Antràs, the Robert G. Ory Professor of Economics at Harvard University, is one of the leading contemporary theorists of international trade. His research, which reshaped understanding of global value chains, focuses on how firms organize cross-border production and how regulation and technological change influence global trade flows and corporate decision-making.

He said conventional classifications of economies often obscure important structural differences, noting that the term emerging markets groups together countries with widely divergent industrial bases. Economies that depend heavily on manufacturing exports rely critically on market access and trade integration and therefore face stronger competitive pressures from Chinese exports that are increasingly shifting toward alternative markets.

Saudi Arabia, by contrast, exports extensively while facing limited direct competition from China in its primary export commodity, a situation that creates a strategic opportunity. The current environment allows the Kingdom to obtain imports from China at lower cost and access a broader range of goods that previously flowed largely toward the United States market.

Addressing how emerging economies should respond to dumping pressures and rising competition, Antràs said countries should minimize protectionist tendencies and instead position themselves as committed participants in the multilateral trading system, allowing foreign producers to access domestic markets while encouraging domestic firms to expand internationally.

He noted that although Chinese dumping presents concerns for countries with manufacturing sectors that compete directly with Chinese production, the risk is lower for Saudi Arabia because it does not maintain a large manufacturing base that overlaps directly with Chinese exports. Lower-cost imports could benefit Saudi consumers, while targeted policy tools such as credit programs, subsidies, and support for firms seeking to redesign and upgrade business models represent more effective responses than broad protectionist measures.

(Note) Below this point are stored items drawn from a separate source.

Mo -2.327 -7.528 -3.659
Mo 2.331 -7.524 -3.664
Zn -0.001 -4.658 -3.654
Mo -7.011 -7.528 -3.646
Mo 7.042 -7.524 -3.642
O -1.142 -12.175 -2.883
O -5.813 -6.461 -2.891
O 3.535 -6.469 -2.895
O -1.144 -6.441 -2.911
O -5.99 -9.228 -2.726
O -1.311 -9.219 -2.732
O 3.364 -9.248 -2.722
O -1.326 -3.473 -2.735
O -3.344 -8.02 -2.14
O 1.325 -8.014 -2.145
O 5.998 -8.012 -2.144
O 1.324 -2.267 -2.141
O 1.146 -10.778 -1.955
O -3.534 -5.047 -1.962
O 1.146 -5.031 -1.971
O 5.844 -5.048 -1.967
Mo -2.341 -9.688 -1.23
Mo 2.359 -9.705 -1.229
Zn -4.665 -6.835 -1.213
Zn 0.017 -6.789 -1.236
Zn 4.659 -6.844 -1.21
Mo -2.35 -3.956 -1.217
Mo 2.342 -3.958 -1.218
Zn 0.017 -1.076 -1.209
O -1.149 -5.019 -0.461
O 3.528 -5.038 -0.463
O -1.114 -10.712 -0.415
O -5.836 -5.04 -0.443
O -1.314 -7.979 -0.319
O 3.306 -8.039 -0.289
O -1.317 -2.252 -0.292
O 3.342 -2.248 -0.294

Co in place of one Zn atom (CoMo16O64Zn15, charge +3, atomic moments summing to 1.8 μB), loosely relaxed in r2SCAN:
96
Lattice="9.3536 -5.7418 -0.0013 -9.3536 -5.7418 0.0013 0.0201 -5.7418 -9.7385" pbc="T T T"
O -3.267 -14.953 -9.434
O -3.355 -9.17 -9.439
O 1.349 -9.158 -9.443
O 1.126 -15.101 -9.28
O -3.499 -12.172 -9.282
O 1.139 -12.198 -9.26
O 5.828 -12.207 -9.291
O 1.118 -6.313 -9.225
Mo -2.276 -13.231 -8.602
Co 0.017 -16.314 -8.522
Zn -4.665 -10.369 -8.507
Zn 4.703 -10.369 -8.538
Zn 0.019 -10.332 -8.522
Mo -2.306 -7.493 -8.53
Mo 2.342 -7.492 -8.515
Mo 2.313 -13.23 -8.441
O -1.09 -15.1 -7.762
O -5.792 -12.207 -7.754
O -1.102 -12.198 -7.784
O 3.536 -12.171 -7.762
O -1.082 -6.314 -7.819
O -6.05 -9.212 -7.609
O -1.312 -9.158 -7.602
O 3.391 -9.17 -7.605
O 1.29 -13.715 -6.961
O 6.172 -8.079 -7.04
O -3.315 -7.961 -7.005
O 1.332 -7.97 -7.023
O 1.075 -4.973 -6.969
O -3.52 -10.773 -6.859
O 5.894 -10.765 -6.893
O 1.176 -10.732 -6.856
Zn -0.024 -12.502 -6.059
Mo -7.037 -9.694 -6.067
Mo -2.334 -9.7 -6.092
Mo 2.388 -9.69 -6.098
Zn -4.686 -6.855 -6.078
Zn 4.741 -6.857 -6.116
Zn -0.016 -6.819 -6.093
Mo 6.983 -9.701 -6.016
O -5.867 -10.793 -5.357
O -1.129 -10.775 -5.354
O 3.566 -10.799 -5.369
O -1.123 -5.034 -5.36
O -6.023 -8.056 -5.185
O -1.303 -8.012 -5.157
O 3.38 -8.001 -5.172
O 8.042 -8.031 -5.156
O 5.98 -9.299 -4.571
O -3.346 -9.244 -4.579
O 1.365 -9.209 -4.573
O 1.303 -3.49 -4.573
O 1.163 -12.177 -4.392
O -3.527 -6.482 -4.408
O 5.836 -6.496 -4.426
O 1.166 -6.411 -4.433
Zn -4.669 -10.454 -3.652
Zn 4.686 -10.541 -3.654
Zn 0.037 -10.403 -3.677
Mo -2.312 -7.539 -3.658
Mo 2.318 -7.517 -3.689
Mo -7.025 -7.539 -3.647
Mo 7.051 -7.517 -3.618
Zn -0.021 -4.662 -3.629
O -1.15 -12.153 -2.873
O -5.81 -6.482 -2.897
O 3.534 -6.497 -2.882
O -1.146 -6.436 -2.914
O 3.391 -9.3 -2.737
O -5.991 -9.243 -2.726
O -1.286 -9.231 -2.733
O -1.348 -3.468 -2.733
O 1.329 -8.031 -2.15
O -3.315 -8.056 -2.119
O 5.99 -8.002 -2.136
O 1.32 -2.27 -2.148
O 1.145 -5.033 -1.951
O 1.14 -10.774 -1.946
O -3.549 -5.058 -1.935
O 5.884 -5.051 -1.948
Mo 2.389 -9.701 -1.293
Mo -2.3 -9.693 -1.237
Zn -4.651 -6.855 -1.226
Zn 4.629 -6.858 -1.191
Zn 0.04 -6.76 -1.247
Mo 2.35 -3.958 -1.214
Mo -2.37 -3.949 -1.208
Zn 0.032 -1.076 -1.214
O -5.878 -5.023 -0.412
O -1.16 -4.99 -0.448
O 3.536 -5.031 -0.446
O -1.059 -10.714 -0.337
O 3.198 -8.08 -0.267
O -6.023 -7.961 -0.3
O -1.273 -7.973 -0.345
O -1.316 -2.228 -0.284

Co in place of one Zn atom (CoMo16O64Zn15, charge -1, atomic moments summing to 2 μB), loosely relaxed in r2SCAN:
96
Lattice="9.3536 -5.7418 -0.0013 -9.3536 -5.7418 0.0013 0.0201 -5.7418 -9.7385" pbc="T T T"
O -3.339 -9.211 -9.451
O 1.319 -14.991 -9.427
O -3.339 -14.946 -9.433
O 1.338 -9.206 -9.444
O -3.509 -12.181 -9.278
O 1.164 -12.199 -9.275
O 5.834 -12.184 -9.266
O 1.172 -6.418 -9.263
Co 0.019 -16.354 -8.524
Mo -2.323 -13.272 -8.534
Mo 2.36 -13.272 -8.51
Zn -4.683 -10.405 -8.537
Zn 0.018 -10.405 -8.522
Zn 4.719 -10.405 -8.506
Mo -2.315 -7.524 -8.52
Mo 2.352 -7.524 -8.524
O -5.797 -12.184 -7.778
O -1.127 -12.2 -7.769
O 3.546 -12.181 -7.766
O -1.135 -6.418 -7.78
O -1.282 -14.992 -7.617
O -5.978 -9.204 -7.61
O -1.302 -9.206 -7.6
O 3.376 -9.211 -7.593
O 1.347 -13.731 -6.993
O -3.335 -8.005 -6.993
O 1.331 -7.988 -7.005
O 6.023 -8.01 -7.015
O -3.519 -10.769 -6.854
O 1.158 -10.767 -6.852
O 1.152 -4.991 -6.882
O 5.847 -10.775 -6.831
Zn 0.006 -12.547 -6.093
Mo -7.008 -9.699 -6.091
Mo -2.337 -9.69 -6.091
Mo 2.351 -9.695 -6.088
Mo 7.082 -9.703 -6.115
Zn -4.652 -6.801 -6.084
Zn 0.007 -6.809 -6.069
Zn 4.679 -6.818 -6.105
O -5.817 -10.796 -5.339
O -1.14 -10.774 -5.344
O 3.537 -10.777 -5.333
O -1.102 -5.054 -5.325
O -5.978 -8.004 -5.16
O -1.31 -8.01 -5.159
O 3.377 -8.018 -5.156
O 8.054 -8.014 -5.176
O -8.022 -9.22 -4.567
O -3.35 -9.223 -4.575
O 1.324 -9.22 -4.585
O 6.031 -9.219 -4.573
O 1.152 -12.189 -4.417
O -3.517 -6.45 -4.398
O 1.17 -6.466 -4.397
O 5.826 -6.45 -4.423
Zn -4.669 -10.426 -3.652
Zn -0.002 -10.41 -3.663
Zn 4.685 -10.373 -3.654
Mo -7.009 -7.526 -3.662
Mo 7.005 -7.545 -3.671
Mo -2.328 -7.526 -3.643
Mo 2.365 -7.545 -3.636
Zn 0.018 -4.669 -3.642
O -1.154 -12.208 -2.91
O -5.819 -6.451 -2.908
O -1.135 -6.447 -2.889
O 3.544 -6.45 -2.885
O -5.987 -9.223 -2.73
O -1.316 -9.22 -2.738
O 3.34 -9.219 -2.734
O -1.307 -3.478 -2.721
O 5.994 -8.018 -2.15
O -3.359 -8.004 -2.144
O 1.317 -8.014 -2.131
O 1.327 -2.268 -2.147
O 1.119 -10.795 -1.981
O 5.832 -5.054 -1.967
O -3.521 -5.035 -1.972
O 1.156 -5.031 -1.961
Mo -2.33 -9.699 -1.213
Mo 2.288 -9.703 -1.192
Zn -4.685 -6.801 -1.221
Zn 0.01 -6.805 -1.213
Zn 4.69 -6.818 -1.203
Mo -2.335 -3.953 -1.217
Mo 2.354 -3.948 -1.215
Zn 0.01 -1.066 -1.237
O -5.831 -5.034 -0.475
O -1.142 -5.025 -0.453
O 3.535 -5.027 -0.451
O -1.137 -10.733 -0.424
O -1.33 -7.989 -0.312
O 3.347 -8.01 -0.292
O 3.351 -2.263 -0.313
O -1.314 -2.246 -0.301

Co in place of one Zn atom (CoMo16O64Zn15, atomic moments summing to 3 μB), loosely relaxed in r2SCAN:
96
Lattice="9.3536 -5.7418 -0.0013 -9.3536 -5.7418 0.0013 0.0201 -5.7418 -9.7385" pbc="T T T"
O -3.339 -14.953 -9.447
O 1.319 -14.986 -9.421
O -3.334 -9.204 -9.446
O 1.34 -9.206 -9.445
O -3.511 -12.185 -9.269
O 1.161 -12.193 -9.277
O 5.847 -12.192 -9.277
O 1.148 -6.427 -9.268
Co 0.018 -16.262 -8.521
Mo -2.311 -13.268 -8.53
Mo 2.347 -13.268 -8.514
Zn -4.659 -10.399 -8.525
Zn 0.018 -10.397 -8.522
Zn 4.695 -10.4 -8.519
Mo -2.311 -7.52 -8.519
Mo 2.347 -7.52 -8.526
O -5.811 -12.193 -7.768
O -1.125 -12.193 -7.767
O 3.547 -12.186 -7.776
O -1.111 -6.427 -7.776
O -1.283 -14.985 -7.623
O -5.978 -9.212 -7.596
O -1.303 -9.206 -7.599
O 3.371 -9.205 -7.598
O 1.344 -13.733 -6.997
O -3.332 -7.997 -7.007
O 1.332 -7.999 -7.011
O 6.027 -8.018 -7.014
O 1.153 -5.005 -6.852
O -3.516 -10.773 -6.847
O 1.162 -10.769 -6.847
O 5.845 -10.78 -6.847
Zn 0.011 -12.548 -6.085
Mo -6.999 -9.698 -6.085
Mo -2.329 -9.698 -6.087
Mo 2.354 -9.697 -6.086
Mo 7.049 -9.704 -6.106
Zn -4.666 -6.813 -6.09
Zn 0.01 -6.825 -6.071
Zn 4.689 -6.831 -6.095
O -5.816 -10.791 -5.337
O -1.135 -10.777 -5.338
O 3.544 -10.777 -5.337
O -1.122 -5.041 -5.336
O -5.982 -8.01 -5.162
O -1.311 -8.012 -5.16
O 3.37 -8.015 -5.157
O 8.051 -8.011 -5.172
O -8.016 -9.218 -4.569
O -3.35 -9.223 -4.579
O 1.329 -9.218 -4.579
O 6.022 -9.225 -4.584
O 1.159 -12.185 -4.407
O -3.523 -6.451 -4.408
O 1.161 -6.454 -4.403
O 5.832 -6.453 -4.416
Zn -4.668 -10.425 -3.652
Zn 0.004 -10.402 -3.655
Zn 4.685 -10.391 -3.653
Mo -7.006 -7.524 -3.655
Mo -2.331 -7.524 -3.65
Mo 7.022 -7.534 -3.664
Zn 0.013 -4.661 -3.651
Mo 2.348 -7.534 -3.644
O -1.144 -12.196 -2.904
O -5.814 -6.452 -2.897
O 3.538 -6.453 -2.892
O -1.142 -6.443 -2.899
O -5.986 -9.223 -2.726
O -1.321 -9.217 -2.736
O 3.348 -9.225 -2.723
O -1.312 -3.476 -2.727
O 6 -8.014 -2.15
O -3.355 -8.009 -2.142
O 1.319 -8.011 -2.135
O 1.328 -2.27 -2.145
O 1.138 -10.783 -1.97
O -3.527 -5.035 -1.969
O 1.151 -5.035 -1.967
O 5.832 -5.048 -1.969
Mo -2.338 -9.698 -1.219
Mo 2.321 -9.705 -1.201
Zn -4.672 -6.813 -1.214
Zn 0.005 -6.806 -1.221
Zn 4.68 -6.831 -1.212
Mo -2.337 -3.955 -1.219
Mo 2.346 -3.956 -1.219
Zn 0.007 -1.083 -1.235
O -1.136 -10.746 -0.453
O -5.829 -5.039 -0.459
O -1.146 -5.027 -0.458
O 3.532 -5.031 -0.458
O -1.328 -7.99 -0.309
O 3.343 -8.018 -0.293
O -1.316 -2.256 -0.295
O 3.349 -2.256 -0.299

Globalization has not ended

Antràs said globalization continues but through more complex structures, with trade agreements increasingly negotiated through diverse arrangements rather than relying primarily on multilateral negotiations. Trade deals will continue to be concluded, but they are likely to become more complex, with uncertainty remaining a defining feature of the global trading environment.

Interest rates and artificial intelligence

According to Antràs, high global interest rates, combined with the additional risk premiums faced by emerging markets, are constraining investment, particularly in sectors that require export financing, capital expenditure, and continuous quality upgrading.

However, he noted that elevated interest rates partly reflect expectations of stronger long-term growth driven by artificial intelligence and broader technological transformation.

He also said if those growth expectations materialize, productivity gains could enable small and medium-sized enterprises to forecast demand more accurately and identify previously untapped markets, partially offsetting the negative effects of higher borrowing costs.

Employment concerns and the role of government

The Harvard professor warned that labor markets face a dual challenge stemming from intensified Chinese export competition and accelerating job automation driven by artificial intelligence, developments that could lead to significant disruptions, particularly among younger workers. He said governments must adopt proactive strategies requiring substantial fiscal resources to mitigate near-term labor-market shocks.

According to Antràs, productivity growth remains the central condition for success: if new technologies deliver the anticipated productivity gains, governments will gain the fiscal space needed to compensate affected groups and retrain the workforce, achieving a balance between addressing short-term disruptions and investing in long-term strategic gains.